Allen Roberts National Champion Math Skills
Maria Camacho-Rosales 3rd Place, Project Based Learning  
TOPEKA – Allen Roberts, a senior in the Pratt High School Jobs for America’s Graduates-Kansas (JAG-K) program, was confident he had done well in the math skills competition at the Jobs for America’s Graduates (JAG) National Student Leadership Academy (NSLA) in Washington, D.C. It was his second year to compete at the national level, and he felt more comfortable than last year. However, even he was a little surprised when he was announced as the JAG national champion in the event.
 
“I thought maybe I might get third,” said Roberts. “I had a strategy for completing all 50 questions, and I felt good about my answers.”
 
Roberts is the first JAG-K national champion and the third JAG-K student in history to place at the national event, which was held the week of November 12, 2018 in the nation’s capital.
 
Maria Camacho-Rosales earned third place in the project based learning competition this year. She is a senior in the Liberal High School Program. Jason Mitchiner of Topeka High School was the first JAG-K student to place at NSLA in 2017.
 
JAG-K President and CEO Chuck Knapp said having students place in the competition is a bonus to an already special opportunity for the students.
 
“I am proud of all 13 of our competitors and our Statewide Career Association officers,” said Knapp. “They had to compete in at least two other events and place just to qualify for NSLA. With more than 650 students from across the country participating in Washington, placing is an amazing accomplishment, but so is getting there.”
 
The JAG-K students earned the all-expense paid trip by finishing in the top three in one of four skills competitions at the JAG-K State Career Development Conference held at Emporia State University last April. The skills competitions were: Employability Skills; Math Skills, Project Based Learning, and Public Speaking. Three statewide JAG-K Career Association leaders were elected at the October Leadership Development Conference held at Kansas State University in Manhattan and also earned a position on the national team. ​Students at the NSLA not only competed, they attended leadership workshops and had the opportunity to tour familiar monuments and museums in the nation’s capital. The JAG-K students were able to spend one entire day touring the White House, the Supreme Court and the U.S. Capitol.

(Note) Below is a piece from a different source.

DFT results

[r2SCAN] Nb7Ni3O20 (111) (Cmmm) (remark: perhaps lowered by a distortion): γ_surf = 1.06 J m⁻²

2018 JAG-K National Student Leadership Academy Team
Employability Skills Kyleigh Raun, Basehor-Linwood High School; Rebeka Hittle, Junction City Freshman Success Academy; Keesis Potts, Royal Valley High School
Math Skills: Allen Roberts, Pratt High School; Eddie Lee, Emporia High School; Glenn Muriithi, Turner High School
Public Speaking Meredith Queal, Pratt High School; Macy Garner, Basehor-Linwood High School; Kira Sheppard, Hutchinson High School
Project Based Learning Showcase Maria Camacho, Liberal High School; Montana Lazelle & Paycie Hopkins, Winfield High School; David Santos, Wyandotte High School
 
State Career Association Officers ​Sebastian Martinez, President, Salina South High School; Jacob Greene, Secretary, Wichita Southeast High School
 
The Kansas Department for Children and Families (DCF) is the primary sponsor of the JAG-K team and funds most of the expenses related to the event. JAG-K is an in-school program that helps students prepare for successful futures. The evidence-based JAG model includes small class sizes, the use of project based learning to introduce and master the 87 JAG competencies, 12-month student engagement, and a 12-month follow-up period for all JAG-K seniors.
 
JAG-K has 81 programs in 65 Kansas public schools, 38 school districts and serves approximately 3,800 students. JAG-K is an affiliate of the national JAG program that operates in 35 states and territories. The 38-year old national program has assisted more than one million students nationwide. The JAG-K graduation rate last year was 98 percent.
 
In addition to public schools, JAG-K partners with DCF and the Kansas State Department of Education. Funding for the program primarily comes from the federal Temporary Assistance for Needy Families (TANF) block grant to the state, administered by DCF. JAG-K also relies on private funds from investors including Aetna Foundation, AT&T, Archer Daniels Midland Company, Cox Communications and John Deere Coffeyville Works.